» INSTRUCTIONS FOR THE TASK
List every person whose first and last names both appear in the news report about the trade nominee's Senate hearing.

Published 03/09/2009, 07:27 PM

* Nominee doesn't have "fever" to strike new trade deals

* US will use all tools, including WTO, to pressure China

* Says trade deal with Korea needs to be changed

(Adds detail from testimony; byline)

By Doug Palmer and Roberta Rampton

WASHINGTON, March 9 (Reuters) - The Obama administration will focus first on making sure countries play by trade rules and only second on negotiating new trade deals, U.S. Trade Representative-designee Ron Kirk said on Monday.

"As I've said to many of you in private, I don't come to this job with deal fever, and we're not going to do deals just for the sake of doing some," Kirk told the Senate Finance Committee at a hearing on his nomination.

The former Dallas mayor and friend of President Barack Obama is expected to win Senate confirmation, even though the vetting process revealed a number of errors in his tax returns that will require him to pay about $10,000 in back taxes.

Kirk, who was the first black mayor of Dallas from 1995 until 2001, was not asked about the tax issue in a rapid-fire hearing that lasted about 45 minutes.

But he was peppered with questions on a number of hot-button issues including trade with China and Obama's plan to update the 15-year-old North American Free Trade Agreement.

However, the beleaguered seven-year old Doha round of world trade talks got scant mention at the hearing.

Kirk told lawmakers the United States would use all its diplomatic tools, including those at the World Trade Organization, to pressure China to rely less on exports for its growth and more on domestic demand.

Kirk described himself as "a raging pragmatist" who tried to remain above partisan politics. He promised a big push to make sure that other countries live by the commitments they have made in international trade pacts.

» DATASET EXCERPT
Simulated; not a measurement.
{"material": "amorphous SiO₂/largely crystalline HfO₂ with an oxide layer of 75% Ta and 25% V", "family": "dipole layers between amorphous silica and largely crystalline hafnia", "design": {"dopant": "Ta", "codopant": "V", "share": 25}, "added_cations_1e14_per_cm2": {"Ta": 5.44, "V": 1.81}, "method": "Learned potentials made this structure. NEP89 quenched the two films, and PET-MAD relaxed them, and then, with every mass set to 25 u, melted the middle of the stack at 5000 K, held it at 3200 K for 4.5 ps, cooled it to 1400 K in 9 ps and then to 100 K, and relaxed it. r²SCAN at 500 eV (PAW, Γ point, dipole correction) then relaxed it for up to 12 steps, towards 0.12 eV/Å. Atoms tagged 0 stayed where the potentials put them, and those tagged 2 moved as one body. The undoped stacks' and crystalline oxides' values were calculated beforehand in the DFT code, with the same PAW files. A threshold shift is the vacuum step of a blank, which is the same stack with a layer of HfO₂, less this stack's.", "check_against_measurements": "This method missed its check: for six elements, differences between mean shifts were 0.32 V off, where 0.25 was allowed and predicting no change gives 0.44. That supports a large change's direction, and not its size. The other quantities are unchecked. No measured shift was compared for V.", "limits": "There is no silicon channel, gate metal or fixed charge, and the layer was put at the interface by hand. The potentials have no explicit long-range electrostatics. PET-MAD's energies favour large dipoles more than r²SCAN's do, so it probably exaggerates differences between layers. The slab's free faces can set its gap. The melt's height is fixed by an assumed volume for each oxide, which the added thickness mostly repeats.", "note": "This is one small glass. Its step scatters from glass to glass by 0.6 to 1.2 V, depending on the layer, so only the mean of many is a prediction. A state's shares are as the DFT code divides it among the atoms, and another division would give other shares.", "zero_of_the_shifts": "The blank only adds HfO₂ to HfO₂, which should shift nothing, yet its vacuum step lies 0.26 ± 0.05 V from that of the stack with no layer, for an unknown cause. So the zero of these shifts is unsure by about that much, and those from the blank were mostly more negative than the measured ones. This layer's mean shift is negative from the blank and positive from the stack with no layer, so the calculation doesn't show which way it moves a threshold.", "threshold_shift_of_all_cells_V": {"mean": -0.199, "standard_error": 0.051, "cells": 126, "mean_from_the_stack_with_no_layer": 0.058}, "r2SCAN": {"vacuum_step_hafnia_less_silica_eV": -0.388, "slab_gap_eV": 2.478, "highest_filled_state_shares": {"O": 0.94, "Si": 0.0, "Hf": 0.05, "Ta": 0.0, "V": 0.0}, "lowest_empty_state_shares": {"O": 0.28, "Si": 0.01, "Hf": 0.02, "Ta": 0.05, "V": 0.65}, "threshold_shift_V": -0.067, "largest_force_left_eV_per_angstrom": 0.114, "dopants": {"Ta": {"effective_coordination_number": 5.19, "oxygen_bond_angstrom": 1.943, "share_of_its_oxygens_on_Si": 0.2, "share_of_its_oxygens_on_Hf": 0.56}, "V": {"effective_coordination_number": 3.91, "oxygen_bond_angstrom": 1.703, "share_of_its_oxygens_on_Si": 0.25, "share_of_its_oxygens_on_Hf": 0.38}}, "Si_O_Si_bridges": 44, "oxygens_on_one_Si": 8, "O_O_bonds": 0}, "structure_from_the_learned_potentials": {"cell_angstrom": [10.5, 10.5, 30.0], "elements": "O O Si Si Si O O O Si O O Si O O Si O Si O Si Si O O O O O Si O Si O O O O Si O Si Si O O Si O O O O Si O O O O O O Si O O Si O O O O O O Si O Si O Si Si O O O Si Si O O O O O O O Hf O O Hf O Hf O Hf Hf O Hf O Hf Hf O O Hf O O O Hf O O O O O O Hf O O Hf O O Hf O O Hf O Hf O Hf O Hf Hf Hf O Hf O Hf O O O Hf O O O O O O O O O Hf O O Hf O O O Ta O O O O O O O Ta V Ta O O O O Ta O O V O Ta O O O Ta", "tags": "1110001110011001101110100001111000000010001001111010111100111110101110002211112111212211122112112221222112211121111121111221221112121211221111121111111111111111111111111111", "positions_angstrom": [[5.403, 9.051, 10.381], [9.363, 0.742, 10.527], [0.538, 6.399, 11.01], [5.177, 0.056, 6.852], [10.236, 8.836, 7.237], [8.065, 0.122, 8.551], [4.404, 4.538, 12.858], [2.539, 9.302, 9.868], [6.517, 0.965, 12.494], [1.141, 4.42, 7.631], [4.697, 5.555, 5.671], [1.606, 0.82, 12.165], [7.056, 4.14, 15.591], [2.021, 5.082, 5.266], [1.091, 3.98, 6.065], [1.281, 7.711, 11.626], [5.941, 9.478, 14.745], [6.965, 6.523, 6.814], [9.021, 9.972, 9.645], [4.79, 4.931, 9.433], [1.082, 6.267, 9.467], [5.476, 10.496, 8.414], [7.937, 6.808, 9.174], [4.266, 1.364, 6.452], [8.49, 2.088, 6.822], [3.159, 6.142, 5.797], [2.283, 10.496, 5.481], [5.32, 0.086, 9.974], [0.807, 4.99, 11.756], [1.446, 1.072, 10.556], [4.902, 6.496, 9.792], [9.384, 10.019, 6.441], [2.674, 8.983, 5.995], [4.204, 9.258, 6.572], [2.622, 1.268, 6.465], [8.585, 3.684, 6.478], [8.774, 4.814, 7.658], [2.877, 6.382, 7.384], [2.505, 0.434, 9.533], [6.706, 0.15, 6.245], [2.934, 7.616, 5.113], [1.292, 8.655, 6.826], [0.201, 2.356, 14.668], [8.154, 0.487, 6.972], [1.854, 2.555, 5.886], [8.335, 8.929, 10.657], [3.199, 4.621, 9.286], [8.038, 6.464, 14.737], [5.512, 4.021, 10.583], [9.471, 7.399, 7.045], [5.715, 3.867, 12.18], [7.084, 4.106, 5.887], [6.698, 7.13, 11.523], [9.416, 1.177, 12.053], [6.434, 0.799, 10.887], [7.389, 8.809, 15.055], [10.009, 3.853, 5.632], [5.543, 4.683, 8.034], [3.857, 7.742, 11.811], [9.435, 6.619, 11.246], [8.1, 7.335, 10.687], [7.034, 4.633, 12.75], [2.568, 8.677, 11.414], [2.164, 1.002, 8.024], [5.224, 7.577, 10.934], [2.068, 5.464, 8.447], [0.144, 0.379, 12.749], [3.945, 0.93, 10.13], [5.774, 2.37, 12.774], [8.352, 6.4, 7.677], [6.032, 5.204, 6.561], [10.206, 9.215, 8.818], [9.36, 3.459, 23.243], [1.855, 10.32, 22.624], [6.725, 2.128, 22.542], [3.012, 6.072, 18.032], [8.072, 0.985, 12.912], [10.349, 8.789, 20.688], [3.297, 8.72, 23.072], [7.595, 9.0, 21.503], [7.678, 4.619, 21.22], [8.483, 9.304, 19.757], [9.939, 8.804, 24.887], [5.973, 3.853, 22.048], [1.885, 1.725, 24.549], [3.066, 1.683, 22.886], [6.468, 4.839, 17.462], [4.912, 5.832, 21.751], [2.693, 4.179, 17.087], [4.114, 3.502, 23.038], [8.672, 1.541, 23.038], [0.588, 0.268, 20.895], [7.748, 0.731, 20.631], [6.796, 4.876, 23.783], [6.071, 0.013, 21.881], [4.632, 4.02, 17.809], [9.751, 7.154, 23.002], [7.198, 7.866, 24.814], [5.922, 6.74, 23.862], [2.04, 0.261, 19.353], [9.866, 10.295, 22.747], [1.49, 3.676, 22.749], [1.966, 8.771, 24.702], [4.844, 3.454, 20.356], [8.096, 7.223, 19.866], [0.612, 7.046, 24.462], [1.709, 6.935, 22.764], [2.089, 1.965, 21.066], [6.258, 7.417, 20.768], [2.376, 5.372, 20.964], [1.878, 5.151, 24.772], [3.582, 1.895, 19.583], [1.061, 5.285, 16.516], [8.271, 5.954, 17.57], [8.587, 1.986, 19.16], [4.507, 1.006, 21.014], [8.705, 5.363, 23.004], [5.729, 6.114, 19.224], [0.902, 3.728, 20.715], [4.749, 8.39, 14.784], [1.187, 7.266, 20.73], [3.009, 5.296, 23.063], [0.497, 3.508, 24.443], [1.85, 4.764, 14.033], [8.368, 8.663, 23.409], [9.881, 1.543, 24.731], [4.157, 7.32, 16.305], [10.166, 5.322, 21.279], [7.578, 9.024, 17.766], [7.365, 10.456, 23.407], [4.015, 5.167, 19.688], [9.902, 5.334, 24.784], [4.052, 0.677, 18.018], [5.382, 8.511, 22.625], [7.362, 6.885, 22.445], [2.896, 8.271, 21.127], [3.927, 6.887, 24.124], [4.293, 0.144, 23.31], [9.16, 1.745, 17.172], [5.949, 9.288, 19.773], [8.838, 5.294, 19.559], [10.021, 1.967, 21.272], [1.421, 2.618, 17.216], [0.673, 10.393, 24.337], [5.781, 10.442, 16.047], [1.951, 2.302, 12.748], [6.105, 6.777, 16.638], [7.974, 7.586, 16.443], [2.545, 10.003, 12.391], [5.834, 10.287, 13.347], [9.753, 2.754, 11.974], [1.632, 8.286, 18.771], [3.832, 5.466, 15.538], [9.885, 7.786, 16.626], [9.999, 3.56, 19.276], [5.843, 10.222, 17.938], [3.432, 4.326, 14.301], [0.51, 3.627, 13.078], [0.238, 6.287, 19.044], [2.463, 3.664, 19.166], [2.213, 8.041, 16.361], [7.534, 3.79, 18.758], [0.932, 6.921, 17.341], [9.818, 0.265, 19.213], [6.755, 1.216, 18.366], [7.887, 4.873, 14.284], [4.266, 8.773, 17.717], [2.514, 9.683, 17.843], [1.337, 10.469, 16.57], [9.508, 4.461, 14.042], [3.371, 3.022, 15.329], [0.275, 1.568, 16.319]]}, "structure_after_r2SCAN": {"cell_angstrom": [10.5, 10.5, 30.0], "elements": "O O Si Si Si O O O Si O O Si O O Si O Si O Si Si O O O O O Si O Si O O O O Si O Si Si O O Si O O O O Si O O O O O O Si O O Si O O O O O O Si O Si O Si Si O O O Si Si O O O O O O O Hf O O Hf O Hf O Hf Hf O Hf O Hf Hf O O Hf O O O Hf O O O O O O Hf O O Hf O O Hf O O Hf O Hf O Hf O Hf Hf Hf O Hf O Hf O O O Hf O O O O O O O O O Hf O O Hf O O O Ta O O O O O O O Ta V Ta O O O O Ta O O V O Ta O O O Ta", "tags": "1110001110011001101110100001111000000010001001111010111100111110101110002211112111212211122112112221222112211121111121111221221112121211221111121111111111111111111111111111", "positions_angstrom": [[5.446, 9.302, 10.562], [9.424, 0.827, 10.488], [0.564, 6.464, 11.016], [5.177, 0.056, 6.852], [10.236, 8.836, 7.237], [8.065, 0.122, 8.551], [4.536, 4.951, 13.006], [2.586, 9.407, 9.857], [6.575, 1.358, 12.434], [1.141, 4.42, 7.631], [4.697, 5.555, 5.671], [1.647, 0.905, 12.202], [7.256, 4.765, 15.795], [2.021, 5.082, 5.266], [1.091, 3.98, 6.065], [1.274, 7.821, 11.567], [5.94, 10.135, 14.844], [6.965, 6.523, 6.814], [9.059, 10.027, 9.651], [4.84, 5.174, 9.412], [1.065, 6.257, 9.465], [5.476, 10.496, 8.414], [7.968, 6.85, 9.163], [4.266, 1.364, 6.452], [8.49, 2.088, 6.822], [3.159, 6.142, 5.797], [2.283, 10.496, 5.481], [5.352, 0.277, 9.968], [0.932, 5.137, 11.859], [1.503, 1.18, 10.592], [4.94, 6.793, 9.559], [9.384, 10.019, 6.441], [2.674, 8.983, 5.995], [4.204, 9.258, 6.572], [2.622, 1.268, 6.465], [8.585, 3.684, 6.478], [8.774, 4.814, 7.658], [2.877, 6.382, 7.384], [2.531, 0.532, 9.547], [6.706, 0.15, 6.245], [2.934, 7.616, 5.113], [1.292, 8.655, 6.826], [0.144, 2.561, 14.719], [8.154, 0.487, 6.972], [1.854, 2.555, 5.886], [8.383, 8.989, 10.672], [3.259, 4.764, 9.34], [8.354, 7.011, 14.919], [5.631, 4.524, 10.689], [9.471, 7.399, 7.045], [5.88, 4.382, 12.287], [7.084, 4.106, 5.887], [6.682, 7.23, 11.422], [9.488, 1.314, 12.012], [6.416, 1.113, 10.838], [7.375, 9.394, 15.091], [10.009, 3.853, 5.632], [5.543, 4.683, 8.034], [3.862, 7.785, 11.71], [9.451, 6.654, 11.236], [8.13, 7.395, 10.669], [7.127, 5.18, 12.973], [2.581, 8.759, 11.387], [2.164, 1.002, 8.024], [5.241, 7.753, 10.833], [2.068, 5.464, 8.447], [0.168, 0.477, 12.736], [3.965, 1.1, 10.066], [6.063, 2.852, 12.712], [8.352, 6.4, 7.677], [6.032, 5.204, 6.561], [10.206, 9.215, 8.818], [9.454, 4.38, 23.429], [1.948, 11.241, 22.81], [6.815, 3.052, 22.729], [3.089, 6.911, 18.159], [8.12, 1.153, 12.819], [10.43, 9.684, 20.877], [3.391, 9.641, 23.259], [7.689, 9.909, 21.682], [7.754, 5.553, 21.408], [8.535, 10.189, 19.921], [10.033, 9.725, 25.074], [6.055, 4.774, 22.244], [1.979, 2.646, 24.735], [3.16, 2.605, 23.072], [6.6, 5.574, 17.58], [5.006, 6.744, 21.963], [2.76, 5.022, 17.219], [4.208, 4.423, 23.225], [8.765, 2.462, 23.224], [0.679, 1.148, 21.084], [7.829, 1.653, 20.829], [6.889, 5.797, 23.969], [6.174, 0.929, 22.079], [4.721, 4.945, 17.951], [9.845, 8.075, 23.188], [7.291, 8.788, 25.0], [6.016, 7.661, 24.048], [2.173, 1.098, 19.575], [9.959, 11.216, 22.934], [1.584, 4.597, 22.935], [2.06, 9.693, 24.889], [4.905, 4.35, 20.536], [8.194, 8.119, 20.049], [0.705, 7.967, 24.649], [1.802, 7.857, 22.95], [2.196, 2.883, 21.241], [6.35, 8.302, 20.952], [2.47, 6.263, 21.102], [1.971, 6.072, 24.958], [3.671, 2.734, 19.769], [1.131, 6.147, 16.682], [8.321, 6.762, 17.771], [8.685, 2.872, 19.369], [4.616, 1.901, 21.196], [8.798, 6.285, 23.19], [5.8, 7.021, 19.411], [1.002, 4.631, 20.889], [4.722, 9.092, 14.953], [1.251, 8.155, 20.932], [3.102, 6.218, 23.25], [0.591, 4.429, 24.629], [1.929, 4.784, 14.249], [8.461, 9.584, 23.595], [9.975, 2.464, 24.917], [4.209, 8.033, 16.503], [10.263, 6.229, 21.468], [7.638, 9.748, 17.831], [7.458, 11.378, 23.593], [4.112, 6.043, 19.827], [9.995, 6.255, 24.97], [4.192, 1.467, 18.225], [5.475, 9.433, 22.812], [7.455, 7.811, 22.635], [2.968, 9.196, 21.33], [4.021, 7.808, 24.31], [4.386, 1.065, 23.497], [9.27, 2.657, 17.387], [6.119, 10.148, 19.891], [8.906, 6.179, 19.752], [10.131, 2.866, 21.453], [1.524, 3.463, 17.086], [0.767, 11.314, 24.523], [5.882, 11.153, 16.12], [1.985, 2.366, 12.836], [6.177, 7.446, 16.688], [8.049, 8.313, 16.539], [2.572, 10.068, 12.384], [5.774, 10.864, 13.409], [9.875, 2.888, 11.998], [1.769, 9.089, 19.001], [3.687, 6.277, 15.544], [9.947, 8.583, 16.775], [10.087, 4.459, 19.467], [5.968, 11.005, 18.032], [3.592, 4.899, 14.475], [0.604, 3.752, 13.16], [0.294, 7.172, 19.224], [2.527, 4.489, 19.258], [2.31, 8.89, 16.578], [7.593, 4.621, 18.993], [1.009, 7.772, 17.522], [9.901, 1.134, 19.398], [6.961, 1.952, 18.462], [8.093, 5.425, 14.447], [4.412, 9.543, 17.869], [2.666, 10.47, 18.082], [1.38, 11.217, 16.904], [9.613, 4.779, 14.078], [3.866, 3.76, 15.616], [0.323, 2.254, 16.517]]}, "run_times": ["melt and quench of 2 cells with the learned potential PET-MAD, 64 runs (172 atoms): 2,149 to 5,078 s each on 4 vCPUs (AMD EPYC, Intel Xeon).", "r²SCAN relaxation, 128 runs (172 atoms): 144 to 738 s each on 16 vCPUs (AMD EPYC, Intel Xeon).", "HSE06 single point, 4 runs (172 atoms): 580 to 1,245 s each on 16 vCPUs (AMD EPYC, Intel Xeon)."]}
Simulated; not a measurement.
{"formula": "LiTl2NbS4", "space_group": "Fddd", "property": "relaxed structure and formation energy", "method": {"name": "r²SCAN+rVV10", "program": "our DFT code", "known_error": "On compounds with a large volume per atom in our tests, it missed measured formation enthalpies by 0.06 eV per atom and volumes by 1.7% on average. Its competing phases and elements may have used any of our builds. Put on one zero, their energies agreed within 0.13 meV per atom in nine of ten, but about one magnetic run in fifty ended in another state."}, "notes": ["A learned potential took the relaxation's first steps, and DFT finished it. No distortion of lower symmetry was looked for, except any that an order of spins or orbitals brings, so the crystal may be unstable against one.", "The values with spin–orbit coupling rest on a further run, with no atom moved. All the others leave it out. In our tests on six compounds, our DFT code and VASP differed by 0.01 eV per atom on average in the coupling's effect on the formation energy.", "The hull is built from a list of measured and predicted phases of these elements, in the same method. Most of those were relaxed by a learned potential and then loosely by DFT, which in a few left the potential's cell as it was.", "In our tests the cohesive energies of 22 transition metals missed by 0.4 eV per atom on average, and a compound carries its elements' errors in proportion.", "Without spin–orbit coupling, which lowers free atoms of Tl, Pb, Bi and Po, the cohesive energy is too high.", "The formation energy is relative to bcc Li, hcp Tl, bcc Nb and orthorhombic S₈.", "Our list of phases has no other structure of this formula, so none was compared.", "The gap in r²SCAN+rVV10 is typically 20 to 30% too narrow, by our tests."], "structure": {"origin_choice": 2, "cell": {"a": 5.946, "b": 12.869, "c": 22.157}, "sites": [["Li", "8a", 0.125, 0.125, 0.125], ["Tl", "16g", 0.125, 0.125, 0.4482], ["Nb", "8b", 0.125, 0.125, 0.625], ["S", "32h", 0.0993, 0.2744, 0.934]], "relaxed_in": "r²SCAN+rVV10", "before_relaxation": {"source": "a calculated one, made by putting other elements into a structure from the Materials Project or the Crystallography Open Database and relaxing it with the learned potential PET-OMat", "space_group": "Fddd", "origin_choice": 2, "cell": {"a": 6.044, "b": 13.613, "c": 22.402}, "sites": [["Li", "8a", 0.125, 0.125, 0.125], ["Tl", "16g", 0.125, 0.125, 0.4515], ["Nb", "8b", 0.125, 0.125, 0.625], ["S", "32h", 0.0962, 0.279, 0.9339]]}}, "values": {"formation_energy_eV_per_atom": -0.921, "energy_above_hull_meV_per_atom": 47, "cohesive_energy_eV_per_atom": 4.1, "band_gap_eV": 2.36, "gap_is_direct": false, "least_direct_gap_eV": 2.47, "density_g_per_cm3": 4.99, "volume_Å3_per_atom": 26.49, "magnetic_order": "none", "formation_energy_with_spin_orbit_eV_per_atom": -0.879, "band_gap_with_spin_orbit_eV": 2.28, "least_direct_gap_with_spin_orbit_eV": 2.4, "dimensions_of_bonding": 3, "is_polar": false, "nearest_neighbours_Å": {"Nb–S": 2.27, "Li–S": 2.47, "Tl–S": 3.2}, "neighbours": {"Li": "4 S at 2.47 Å [LiS₄ tetrahedron, angles 97 to 117°]", "Tl": "8 S at 3.20 to 3.68 Å", "Nb": "4 S at 2.27 Å [NbS₄ tetrahedron]", "S": "1 Nb at 2.27 Å, 1 Li at 2.47 Å and 4 Tl at 3.20 to 3.68 Å"}, "shortest_distances_of_other_pairs_Å": {"Li–Nb": 2.97, "Li–Tl": 3.9, "Tl–Nb": 3.9}, "lowest_mixture_of_other_formulas": [{"formula": "Tl3NbS4", "space_group": "I-43m", "share_of_atoms": 0.667, "formation_energy_eV_per_atom": -0.772, "structure_is_from": "the Materials Project"}, {"formula": "Li3NbS4", "space_group": "I-43m", "share_of_atoms": 0.333, "formation_energy_eV_per_atom": -1.359, "structure_is_from": "the Materials Project"}], "energy_above_that_mixture_meV_per_atom": 47}, "notes_on_the_results": {"notes": ["Through its 4 S, Li shares edges with 4 Tl and 2 Nb, and corners with 8 Tl. Through its 8 S, Tl shares faces with 2 Tl, edges with 2 Li, 6 Tl and 3 Nb, and corners with 4 Li, 4 Tl and 2 Nb. Through its 4 S, Nb shares edges with 2 Li and 6 Tl, and corners with 4 Tl.", "No moments survive from a start with parallel spins.", "The band gap is indirect, from a point near k = (0.33, 1, 1) to a point near k = (0.14, 0, 0). The least direct gap lies at a point near k = (0.2, 0, 0). Here k is in the reciprocal axes of the conventional cell."]}, "run_times": {"relaxation_and_ground_state": ["The learned potential PET-MAD, first guess at the structure, which DFT may not use (16 atoms): 13 s on 4 vCPUs (AMD EPYC).", "Our DFT code, r²SCAN+rVV10 single point (16 atoms, 20 k-points, spin-polarised): 6 s on 16 vCPUs (AMD EPYC).", "Our DFT code, r²SCAN+rVV10 single point (16 atoms, 20 k-points): 7 s on 4 vCPUs (AMD EPYC).", "Our DFT code, r²SCAN+rVV10 relaxation (16 atoms, 20 k-points, 8 steps): 26 s on 4 vCPUs (Intel Xeon 6975P-C).", "Our DFT code, r²SCAN+rVV10 relaxation (16 atoms, 120 k-points, 2 steps): 3 s on one H100 GPU.", "Our DFT code, r²SCAN+rVV10 single point with band energies, 2 runs (16 atoms, 20 k-points): 11 s (bands at 15 k-points) and 15 s (bands at 42 k-points) on 4 vCPUs (AMD EPYC).", "Our DFT code, r²SCAN+rVV10 single point with band energies (16 atoms, 20 k-points, bands at 26 k-points): 8 s on 16 vCPUs (AMD EPYC).", "Our DFT code, r²SCAN+rVV10+SOC single point with band energies (16 atoms, 20 k-points, bands at 11 k-points): 3 s on one H100 GPU.", "Together these used 8.5 vCPU-minutes and 6 s of an H100."]}}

» TASK RESPONSE
- Doug Palmer
- Roberta Rampton
- Ron Kirk
- Barack Obama